Graphics processing unit-accelerated iterative tomographic reconstruction with strip-integral system model

In tomographic reconstruction, the major factors that affect the performance of an algorithm are the computational efficiency and the reconstruction accuracy. The computational efficiency has recently been achieved by using graphics processing units (GPUs). However, efforts to improve the accuracy of modeling a projector-backprojector pair have been hindered by the need for approximations to maximize the efficiency of the GPU. The approximations used for modeling a projector-backprojector pair often cause artifacts in reconstruction which propagate through iterations and lower the accuracy of reconstruction. In addition to the approximations, the unmatched projector-backprojector pairs often used for GPU-accelerated methods also cause additional errors in iterative reconstruction. For reconstruction with relatively low resolution, the degradation due to these artifacts and errors becomes more significant as the number of iterations is increased. In this work, we develop GPU-accelerated methods for 2-D reconstruction without using any approximations for parallelizing the projection and backprojection operations.

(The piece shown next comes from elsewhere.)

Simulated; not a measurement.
{"formula": "ScRu2Si", "space_group": "P4/mmm", "property": "Bader charges", "method": {"name": "r²SCAN, with Bader's analysis of the density", "program": "our DFT code", "known_error": "In our tests on over 100 crystals, our DFT code's and VASP's mean charges of an element differed by 0.01 e in the median, and by about 0.3 e at most, in perchlorates, where our DFT code's match a calculation with all the electrons."}, "notes": ["A Bader charge is not an oxidation state: in a salt it's usually smaller, and in an alloy it also counts how the atoms share the space.", "Our own script averages the atoms' charges, and gives any maximum of the density on a bond between two like atoms of a non-metal or metalloid to those atoms.", "Electrons between the atoms, as in an electride, count as an atom's unless the density has a maximum there."], "structure": {"cell": {"a": 4.254, "c": 3.095}, "sites": [["Sc", "1a", 0, 0, 0], ["Ru", "2e", 0, 0.5, 0.5], ["Si", "1c", 0.5, 0.5, 0]], "relaxed_in": "r²SCAN", "starting_structure": "a calculated one from the Alexandria database"}, "values": {"mean_charges_e": {"Sc": 1.49, "Ru": -0.83, "Si": 0.16}, "mean_basin_volumes_Å3": {"Sc": 8.8, "Ru": 17.2, "Si": 12.9}}, "ground_state": {"method": "r²SCAN", "program": "our DFT code", "energy_above_hull_meV_per_atom": 30, "magnetic_order": "none"}, "run_times": {"this_property": ["Our DFT code, r²SCAN single point with Bader charges (4 atoms, 3,630 k-points): 18 s on 4 vCPUs (Intel Xeon)."]}}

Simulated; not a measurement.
{"formula": "Na3PdH4", "space_group": "Pmn2_1", "property": "Bader charges", "method": {"name": "r²SCAN, with Bader's analysis of the density", "program": "our DFT code", "known_error": "In our tests on over 100 crystals, our DFT code's and VASP's mean charges of an element differed by 0.01 e in the median, and by about 0.3 e at most, in perchlorates, where our DFT code's match a calculation with all the electrons."}, "notes": ["A Bader charge is not an oxidation state: in a salt it's usually smaller, and in an alloy it also counts how the atoms share the space.", "Our own script averages the atoms' charges, and gives any maximum of the density on a bond between two like atoms of a non-metal or metalloid to those atoms.", "Electrons between the atoms, as in an electride, count as an atom's unless the density has a maximum there."], "structure": {"cell": {"a": 7.801, "b": 5.575, "c": 4.81}, "sites": [["Na", "2a", 0, 0.1451, 0], ["Na", "4b", 0.2489, 0.6937, 0.0088], ["Pd", "2a", 0, 0.7739, 0.533], ["H", "2a", 0, 0.0735, 0.479], ["H", "2a", 0, 0.518, 0.71], ["H", "4b", 0.2134, 0.7549, 0.499]], "relaxed_in": "r²SCAN", "starting_structure": "a calculated one from the Alexandria database"}, "values": {"mean_charges_e": {"Na": 0.81, "Pd": -0.48, "H": -0.49}, "mean_basin_volumes_Å3": {"Na": 10.1, "Pd": 30.2, "H": 11.0}}, "ground_state": {"method": "r²SCAN", "program": "our DFT code", "energy_above_hull_meV_per_atom": 63, "magnetic_order": "none"}, "run_times": {"this_property": ["Our DFT code, r²SCAN single point with Bader charges (16 atoms, 420 k-points): 15 s on 16 vCPUs (Intel Xeon)."]}}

The methods of projection and backprojection we use in this work are the strip area-based method and the distance-driven method. Our proposed methods were successfully implemented on the GPU and resulted in high-performance computing in iterative reconstruction while retaining the reconstruction accuracy by providing a perfectly matched projector-backprojector pair. (C) 2012 Society of Photo-Optical Instrumentation Engineers (SPIE). [DOI: 10.1117/1.OE.51.9.093203]